My name is Shahin (pronounced Shah-heen) and I work at Southern Methodist University where I serve as the Colin Powell Postdoctoral Teaching Fellow in the Department of Political Science and the John G. Tower Center for Public Policy and International Affairs. I had previously lectured at UCLA where I taught a wide range of courses in international relations. I earned my Ph.D in Political Science from the University of California Los Angeles in 2017 and my B.A. in Political Science from the University of Southern California in 2007.
My research and teaching interests include, but are not limited to, foreign policy decision-making, diplomacy/diplomatic history, international security, political psychology, qualitative methods, the Cold War, and the international relations of the Middle East.
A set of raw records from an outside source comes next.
Properties predicted by machine learning for possibly hypothetical materials (not first-principles results).

We ran ML-r2SCAN+rVV10 on amorphous Pb47N24H29 at 2.407 g/cm³ (remark: a learned potential made the glass) and found that its Young's modulus (Y) is 58 GPa.
We ran ML-r2SCAN+rVV10 on 36.3Al<sub>2</sub>O<sub>3</sub>-25Sc<sub>2</sub>O<sub>3</sub>-38.7TiO<sub>2</sub> glass (mol%) (remark: a learned potential made the glass) and found that its Young's modulus (Y) is 138 GPa.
# Approximate values from a learned model

P-3m1 La2O3(0001) on P42/mnm MoO2(101); ML-r²SCAN+rVV10 (remark: this method failed a lab check); work of separation 1.88 J/m²
Au(100) grown on CaMg<sub>2</sub>N<sub>2</sub>(10-11), lattice match 4; ML-r²SCAN+rVV10 (remark: this method failed a lab check); work of separation 1.35 J/m²
HgCdTe<sub>2</sub>(100) [zincblende (110)] grown on Bi<sub>2</sub>Te<sub>3</sub>(0001); ML-r²SCAN+rVV10 (remark: this method failed a lab check); work of separation 0.22 J/m²
hexagonal GaN(10-10) grown on NaBr(100), lattice match 3; ML-r²SCAN+rVV10 (remark: this method failed a lab check); work of separation 0.55 J/m²
P63/mmc PdTe(10-10) on R-3c InBO3(10-11); ML-r²SCAN+rVV10 (remark: this method failed a lab check); work of separation 0.49 J/m²
Mg<sub>2</sub>Si(111) grown on ZnP<sub>2</sub>(001); ML-r²SCAN+rVV10 (remark: this method failed a lab check); work of separation 0.79 J/m²
SrSn(111) grown on SmSF(001); ML-r²SCAN+rVV10 (remark: this method failed a lab check); work of separation 0.77 J/m²
Pm-3m NdHg(110) on I4/m Ta21S8(110); ML-r²SCAN+rVV10 (remark: this method failed a lab check); work of separation 2.51 J/m²
CaF<sub>2</sub>(110) grown on KLaO<sub>2</sub>(10-14); ML-r²SCAN+rVV10 (remark: this method failed a lab check); work of separation 0.95 J/m²
NiS(10-11) grown on Si(111), lattice match 2; ML-r²SCAN+rVV10 (remark: this method failed a lab check); work of separation 2.17 J/m²
Er(0001) grown on KBr(100); ML-r²SCAN+rVV10 (remark: this method failed a lab check); work of separation 0.40 J/m²
TiSb<sub>2</sub>(112) grown on RbTmO<sub>2</sub>(10-14); ML-r²SCAN+rVV10 (remark: this method failed a lab check); work of separation 0.83 J/m²
SrH<sub>2</sub>(001) grown on cubic GaN(100); ML-r²SCAN+rVV10 (remark: this method failed a lab check); work of separation 2.53 J/m²
Fm-3m LiF(100) on Fm-3m NiSi2(111), fit 3; ML-r²SCAN+rVV10 (remark: this method failed a lab check); work of separation 0.41 J/m²
Bi<sub>2</sub>MoO<sub>6</sub>(100) grown on ScF<sub>3</sub>(110); ML-r²SCAN+rVV10 (remark: this method failed a lab check); work of separation 1.30 J/m²
PdS(110) grown on TiN(100); ML-r²SCAN+rVV10 (remark: this method failed a lab check); work of separation 1.37 J/m²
Ag(001)/Li2CO3(001) stack; ML-r2SCAN+rVV10 (remark: this method failed a lab check); interfacial cleavage energy 0.39 J/m2
TiN(001)/MgCO3(10−14) stack; ML-r2SCAN+rVV10 (remark: this method failed a lab check); interfacial cleavage energy 0.52 J/m2
RuAl(110)/Li2CO3(001) stack; ML-r2SCAN+rVV10 (remark: this method failed a lab check); interfacial cleavage energy 0.42 J/m2
Mg(0001)/LaScO3(100) stack; ML-r2SCAN+rVV10 (remark: this method failed a lab check); interfacial cleavage energy 1.00 J/m2
CoAl(110)/NiSi(111) stack; ML-r2SCAN+rVV10 (remark: this method failed a lab check); interfacial cleavage energy 3.40 J/m2
Co(0001)/Ti-terminated Ti5Si3(10−11) stack; ML-r2SCAN+rVV10 (remark: this method failed a lab check); interfacial cleavage energy 3.94 J/m2
NiAl(110)/zinc blende-type SiC(110) stack; ML-r2SCAN+rVV10 (remark: this method failed a lab check); interfacial cleavage energy 2.83 J/m2
Ni(001)/V2C(111) stack; ML-r2SCAN+rVV10 (remark: this method failed a lab check); interfacial cleavage energy 4.30 J/m2
Sb(0001)/MoC(10−11) stack; ML-r2SCAN+rVV10 (remark: this method failed a lab check); interfacial cleavage energy 1.44 J/m2
Sc(0001)/CuAlO2(01−12) stack; ML-r2SCAN+rVV10 (remark: this method failed a lab check); interfacial cleavage energy 2.83 J/m2
Sn(100) on PdCoO2(01−11) (delafossite structure); ML-r2SCAN+rVV10 (remark: this method failed a lab check); interfacial cleavage energy 1.70 J/m2
Tl(0001)/Sr-terminated SrHfO3(101) stack; ML-r2SCAN+rVV10 (remark: this method failed a lab check); interfacial cleavage energy 0.60 J/m2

# Output of a DFT surrogate (not first-principles results)

crystal, space group, functional, m_h* [mₑ]
ZnAl2GeN4, I-42m, ML-r²SCAN, 1.27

Mg2GaO5Bi [Pbam] by ML-r2SCAN -> elastic shear modulus 64 GPa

# Surrogate-model predictions for materials that may not exist

Compound & Space group & Method & Remark & Highest optical phonon frequency at Γ [cm⁻¹] \\
\hline
AgZnInSe$_{3}$ & Cm & ML-r2SCAN+rVV10 & without LO-TO splitting & 232 \\
CaPdO2 & Cmcm & ML-DFT-r2SCAN & without LO-TO splitting & 588 \\
Ag$_{3}$ZnO$_{2}$ & P2$_{1}$/m & ML-DFT-r2SCAN & without LO-TO splitting & 514 \\
Bi$_{2}$In$_{4}$O$_{9}$ & Pbam & ML-DFT-r2SCAN & without LO-TO splitting & 718 \\
Sc2As & P4/nmm & ML-DFT-r2SCAN & without LO-TO splitting & 288 \\
K$_{3}$Cu$_{2}$HP$_{4}$O$_{14}$ & P$\bar{1}$ & ML-r2SCANh & without LO-TO splitting & 1758 \\
CuAgMoSeO$_{6}$ & P$\bar{1}$ & ML-DFT-r2SCAN & without LO-TO splitting & 901 \\
La$_{2}$CrO$_{5}$ & Pnma & ML-r2SCAN+U & without LO-TO splitting & 815 \\
BaSrLa2Sb2O10 & P212121 & ML-DFT-HSE06 & without LO-TO splitting & 749 \\
Ta$_{5}$Sn$_{9}$Pb & Cm & ML-DFT-r2SCAN & without LO-TO splitting & 224 \\
Zr$_{6}$CoSc$_{2}$ & P$\bar{6}$2m & ML-DFT-r2SCAN & without LO-TO splitting & 205 \\
SnTa2Se4 & C2/m & ML-DFT-r2SCAN & without LO-TO splitting & 249 \\
CdHgS$_{2}$ & P$\bar{4}$m2 & ML-DFT-r2SCAN & without LO-TO splitting & 272 \\
Na$_{28}$NbP$_{3}$O$_{24}$ & P2$_{1}$/m & ML-DFT-HSE06 & without LO-TO splitting & 969 \\
Cs$_{2}$MnCl$_{6}$ & Fm$\bar{3}$m & ML-r2SCAN+rVV10 & without LO-TO splitting & 332 \\
MgFeAlO$_{4}$ & P$\bar{1}$ & ML-r2SCAN+U & without LO-TO splitting & 748 \\
RbSr$_{2}$Ca$_{2}$AgF$_{10}$ & C2 & ML-DFT-r2SCAN & without LO-TO splitting & 411 \\
Mg5Ga2O6 & P61 & ML-DFT-r2SCAN & without LO-TO splitting & 701 \\
TlIO$_{4}$ & I4$_{1}$/a & ML-DFT-r2SCAN & without LO-TO splitting & 816 \\
K2U3O8(TeO3)2 & P-1 & ML-DFT-r2SCAN & without LO-TO splitting & 876 \\
KCuFe$_{2}$O$_{4}$ & P$\bar{6}$m2 & ML-r2SCAN+U & without LO-TO splitting & 688 \\
Sc$_{2}$B & P6$_{3}$/mmc & ML-DFT-r2SCAN & without LO-TO splitting & 485 \\
LaEuMo$_{3}$O$_{12}$ & Cm & ML-DFT-r2SCAN & without LO-TO splitting & 962 \\
Sr$_{3}$NiO$_{4}$ & R3c & ML-DFT-r2SCAN & without LO-TO splitting & 581 \\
ordered YTe0.2Se0.8 in C2/m
functional: ML-r²SCAN
modulus of rigidity: 34.4 GPa

Nb8O9N7 in P1
functional: ML-r²SCAN
modulus of rigidity: 92 GPa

<!-- AgGaS0.36Se1.64 (space group I-42d) ML-estimated band-gap energy: 1.91 eV -->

formula	space group	system	theory	remark	result
Fm-3m Au(110) on P-4m2 InGaSb2(112) [zincblende (110)]	-	-	ML-r2SCAN+rVV10	this method failed a lab check	work of separation W_sep 1.5 J/m2
Ru₄Rh₃OF₂₀	P1̄	single Rh ↔ Ru site swap, charge: 0	ML-r2SCAN	-	formation energy of a close antisite pair 0.2 eV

In my research, I examine why, and under what conditions, leaders initiate conciliation in strategic rivalries. Of the many ways decision-makers can extend olive branches to their adversaries, I am particularly interested in studying their motivations for undertaking what I refer to as bold gestures. These are conciliatory acts or statements in which one state offers a large unilateral concession to its adversary that is unprecedented, irreversible, and noncontingent. Why leaders choose to initiate conciliation in such a risky manner when smaller, less radical avenues exist to engage adversaries is an interesting subject and has important implications for our understanding of decision-making, diplomatic signaling, and trust building. My research has recently been published the summer issue of International Security.